Voiceover recollections from the late, reclusive subject of the title provide the hook for “Bettie Page Reveals All.” That audio input offers few revelations, but is still as close as fans will ever get to the woman behind the fabled 1950s pinup star whose image acquired iconic status: Her enduring appeal is amply documented in myriad vintage photos and clips deployed, while erstwhile collaborators and latter-day admirers add their two cents. Just workmanlike in assembly, Mark Mori’s docu nonetheless should satisfy aficionados of this forever-young sex symbol in theatrical release starting Nov. 22 and subsequent home-format release.
A natural showoff despite her unhappy childhood circumstances, Nashville native Page landed in New York in 1949, after a 20th Century Fox screen test failed to pan out. Stage acting gigs proved similarly elusive, and she was deemed “too hippy” (as in wide-hipped, being voluptuous rather than skinny despite a tiny waist) to be a high-fashion model. But chance led her to different kinds of modeling, for amateur camera clubs (which circumvented nudity and pornography laws by claiming to shoot “art photos” for private use only); mail-order entrepreneurs Irving and Paula Klaw (purveyors of stills and mostly short “specialty films”); pinup specialist Bunny Yeager (who got her the January 1955 Playmate of the Month slot in Playboy magazine) and others.

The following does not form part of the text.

Calculated properties

Within r2SCAN+U, the cesium neptunium oxide CsNp2O7 in Pm, no. 6 is found to have a mean Bader charge (Cs) of 0.91 e, a mean Bader charge (Np) of 2.93 e and a mean Bader charge (O) of -0.97 e. CsTaSiSe5 in P-1, no. 2 was studied in r2SCAN+rVV10, where its mean Bader charge (Cs) equals 0.82 e, its mean Bader charge (Ta) equals 1.95 e, its mean Bader charge (Si) equals 2.20 e and its mean Bader charge (Se) equals -0.99 e. Within r2SCAN+rVV10, TaMoSe2S2 in P-6m2 is found to have a mean Bader charge (Ta) of 1.85 e, a mean Bader charge (Mo) of 1.07 e, a mean Bader charge (Se) of -0.51 e and a mean Bader charge (S) of -0.95 e. C7H14BiNO2S2 in P2_1, no. 4 was studied in r2SCAN+rVV10, where its mean Bader charge (N) equals -1.11 e, its mean Bader charge (H) equals 0.04 e, its mean Bader charge (Bi) equals 1.50 e, its mean Bader charge (C) equals 0.34 e, its mean Bader charge (O) equals -1.26 e and its mean Bader charge (S) equals -0.45 e. K2ZrWN4 in I-4 was studied in r2SCAN, where its mean Bader charge (K) equals 0.82 e, its mean Bader charge (Zr) equals 2.30 e, its mean Bader charge (W) equals 2.46 e and its mean Bader charge (N) equals -1.60 e. Within r2SCAN, rubidium pentahydrogen diphosphate (RbH5P2O8) in C2/c, no. 15 is found to have a mean Bader charge (Rb) of 0.92 e, a mean Bader charge (H) of 0.67 e, a mean Bader charge (P) of 3.88 e and a mean Bader charge (O) of -1.50 e. Within r2SCAN, the Tb-Mg-Co compound TbMgCo4 in F-43m, no. 216 is found to have a mean Bader charge (Tb) of 1.30 e, a mean Bader charge (Mg) of 1.54 e and a mean Bader charge (Co) of -0.71 e. Within r2SCAN, the magnesium tin nitride Mg2SnN in R-3m, no. 166 is found to have a mean Bader charge (Mg) of 1.66 e, a mean Bader charge (Sn) of -0.81 e and a mean Bader charge (N) of -2.50 e. Rb2PtCl4F2 in I4/mmm was studied in r2SCAN+rVV10, where its mean Bader charge (Rb) equals 0.88 e, its mean Bader charge (Pt) equals 1.38 e, its mean Bader charge (Cl) equals -0.47 e and its mean Bader charge (F) equals -0.64 e. Within r2SCAN, the Sc-Mg-Cu compound Sc2MgCu2 in P4/mbm, no. 127 is found to have a mean Bader charge (Sc) of 1.46 e, a mean Bader charge (Mg) of 1.22 e and a mean Bader charge (Cu) of -2.07 e. PtH2Cl6 in C2/c, no. 15 was studied in r2SCAN+rVV10, where its mean Bader charge (Pt) equals 1.05 e, its mean Bader charge (H) equals 0.36 e and its mean Bader charge (Cl) equals -0.29 e. Within r2SCAN, Ti2Fe2IrPdAl2 in P-4m2, no. 115 is found to have a mean Bader charge (Ti) of 1.45 e, a mean Bader charge (Fe) of -0.76 e, a mean Bader charge (Ir) of -2.89 e, a mean Bader charge (Pd) of -2.04 e and a mean Bader charge (Al) of 1.78 e. Rb2TlNpF8 in I-4m2 was studied in r2SCAN+U, where its mean Bader charge (Rb) equals 0.92 e, its mean Bader charge (Tl) equals 0.93 e, its mean Bader charge (Np) equals 3.07 e and its mean Bader charge (F) equals -0.73 e. the rhodium niobium silicide Rh2NbSi in P4/mmm, no. 123 was studied in r2SCAN, where its mean Bader charge (Rh) equals -1.01 e, its mean Bader charge (Nb) equals 0.98 e and its mean Bader charge (Si) equals 1.04 e. the lithium palladium gold oxide LiPdAu2O4 in C2/m, no. 12 was studied in r2SCAN, where its mean Bader charge (Li) equals 0.90 e, its mean Bader charge (Pd) equals 1.49 e, its mean Bader charge (Au) equals 0.62 e and its mean Bader charge (O) equals -0.91 e. samarium phosphate (SmPO4) in P2_1/c, no. 14 was studied in r2SCAN, where its mean Bader charge (Sm) equals 2.34 e, its mean Bader charge (P) equals 3.88 e and its mean Bader charge (O) equals -1.55 e. La3NSe3 in C2/m, no. 12 was studied in r2SCAN+rVV10, where its mean Bader charge (La) equals 1.86 e, its mean Bader charge (N) equals -1.69 e and its mean Bader charge (Se) equals -1.30 e. BaFe4O7 in P63/m was studied in r2SCAN+U, where its mean Bader charge (Ba) equals 1.64 e, its mean Bader charge (Fe) equals 1.85 e and its mean Bader charge (O) equals -1.29 e. Within r2SCAN+U, BaLa3Cr3TiO12 in Pmmm, no. 47 is found to have a mean Bader charge (Ba) of 1.56 e, a mean Bader charge (La) of 2.16 e, a mean Bader charge (Cr) of 1.87 e, a mean Bader charge (Ti) of 2.35 e and a mean Bader charge (O) of -1.33 e. the Sr-Sc-Ni compound Sr2ScNi9 in R-3m, no. 166 was studied in r2SCAN, where its mean Bader charge (Sr) equals 1.16 e, its mean Bader charge (Sc) equals 1.67 e and its mean Bader charge (Ni) equals -0.44 e. Within r2SCAN+rVV10, zirconium diselenide (ZrSe2) in P6_3/mmc, no. 194 is found to have a mean Bader charge (Zr) of 1.98 e and a mean Bader charge (Se) of -0.99 e. Within r2SCAN, Sc2RuP in Amm2 is found to have a mean Bader charge (Sc) of 1.54 e, a mean Bader charge (Ru) of -1.56 e and a mean Bader charge (P) of -1.51 e. the sodium ruthenium osmium oxide Na2RuOsO6 in P2_1/c, no. 14 was studied in r2SCAN, where its mean Bader charge (Na) equals 0.89 e, its mean Bader charge (Ru) equals 2.07 e, its mean Bader charge (Os) equals 2.48 e and its mean Bader charge (O) equals -1.05 e. the thallium chromium molybdenum oxide TlCrMo2O8 in Pnma, no. 62 was studied in r2SCAN+U, where its mean Bader charge (Tl) equals 0.85 e, its mean Bader charge (Cr) equals 2.00 e, its mean Bader charge (Mo) equals 2.77 e and its mean Bader charge (O) equals -1.05 e. Within r2SCAN+rVV10, C17H20O in Cc, no. 9 is found to have a mean Bader charge (C) of 0.04 e, a mean Bader charge (H) of 0.02 e and a mean Bader charge (O) of -1.15 e. PdAgAuSn2 in P4/nmm was studied in r2SCAN, where its mean Bader charge (Pd) equals -0.55 e, its mean Bader charge (Ag) equals 0.06 e, its mean Bader charge (Au) equals -0.75 e and its mean Bader charge (Sn) equals 0.62 e. ScTeSe in Cmcm, no. 63 was studied in r2SCAN+rVV10, where its mean Bader charge (Sc) equals 1.74 e, its mean Bader charge (Te) equals -0.49 e and its mean Bader charge (Se) equals -1.25 e. C14H8Cu2N14 in P21/c was studied in r2SCAN+rVV10, where its mean Bader charge (Cu) equals 1.26 e, its mean Bader charge (C) equals 1.20 e, its mean Bader charge (N) equals -1.42 e and its mean Bader charge (H) equals 0.08 e. Cs2H2As2O7 in C2/c, no. 15 was studied in r2SCAN, where its mean Bader charge (Cs) equals 0.91 e, its mean Bader charge (H) equals 0.65 e, its mean Bader charge (As) equals 2.77 e and its mean Bader charge (O) equals -1.24 e. Within r2SCAN+rVV10, the lanthanum plutonium bromide LaPuBr5 in P2_1/m, no. 11 is found to have a mean Bader charge (La) of 1.85 e, a mean Bader charge (Pu) of 1.63 e and a mean Bader charge (Br) of -0.69 e. BaZnOS in P3m1 was studied in r2SCAN, where its mean Bader charge (Ba) equals 1.51 e, its mean Bader charge (Zn) equals 1.02 e, its mean Bader charge (O) equals -1.38 e and its mean Bader charge (S) equals -1.15 e. Within r2SCAN, the palladium aluminum silicide Pd8Al17Si4 in I4_1/a, no. 88 is found to have a mean Bader charge (Pd) of -3.05 e, a mean Bader charge (Al) of 1.56 e and a mean Bader charge (Si) of -0.53 e.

Sometimes wearing clothes she designed herself (when wearing anything at all), Page communicated a real love of posing, bringing a theatrical flair and sense of fun even to the Klaws’ more sordid bondage-themed photos. (These won unfriendly interest from the FBI and the U.S. Senate, as they investigated possible links between pornography and juvenile delinquency.) But she dropped out of the biz after 1957, cutting all professional ties. There followed long decades in which no one seemed to know what had happened to her, or even if she was still alive. This, despite the gradual growth of a worshipful cult audience — not least among them women, who found what Hugh Hefner terms her “combination of naughty and nice” empowering rather than exploitative.
It’s these lost years that are most intriguing to hear about in Page’s plainspoken narration, culled from an interview recorded not long before her 2008 demise at the age of 85. She added to her considerable number of failed marriages, was born again, enrolled several times in Bible school, was turned down for missionary work, and had mental problems that finally led to a decade in a state psychiatric facility. Penniless upon her release in 1992, she was baffled to learn her that her old career lived on in everything from hairstyles to comicbooks to umpteen unauthorized cash-in products. (Just last year, Forbes pronounced her one of the top 10 deceased celebrity earners.) Hefner helped her gain some control over and financial benefit from such endeavors, though she refused to be filmed or photographed again, preferring to be remembered as she looked in her heyday.
Though not much of a raconteur, the hoarse-voiced elderly Page is surprisingly frank about sexual matters in her own life, while disarmingly naive about her racier public imagery (“For some reason men like to see women spankin’ each other — why, I don’t know”). We hear from artists and models she’s influenced, though the strongest proof of her charisma remains the original photos and films (including Irving Klaw’s 1955 color burlesque feature “Teaserama”), wherein her wholesome, raven-haired beauty and playful vivaciousness still delight.
Veteran docu producer Mori’s evidently crowd-funded film could be more stylishly packaged, as it has a somewhat routine midlevel-cable-production feel. But the content is engaging, and the use of old movie clips to illustrate biographical details (excerpting exploitation cheapie “Married Too Young” when Page discusses a disastrous first marriage) is amusing.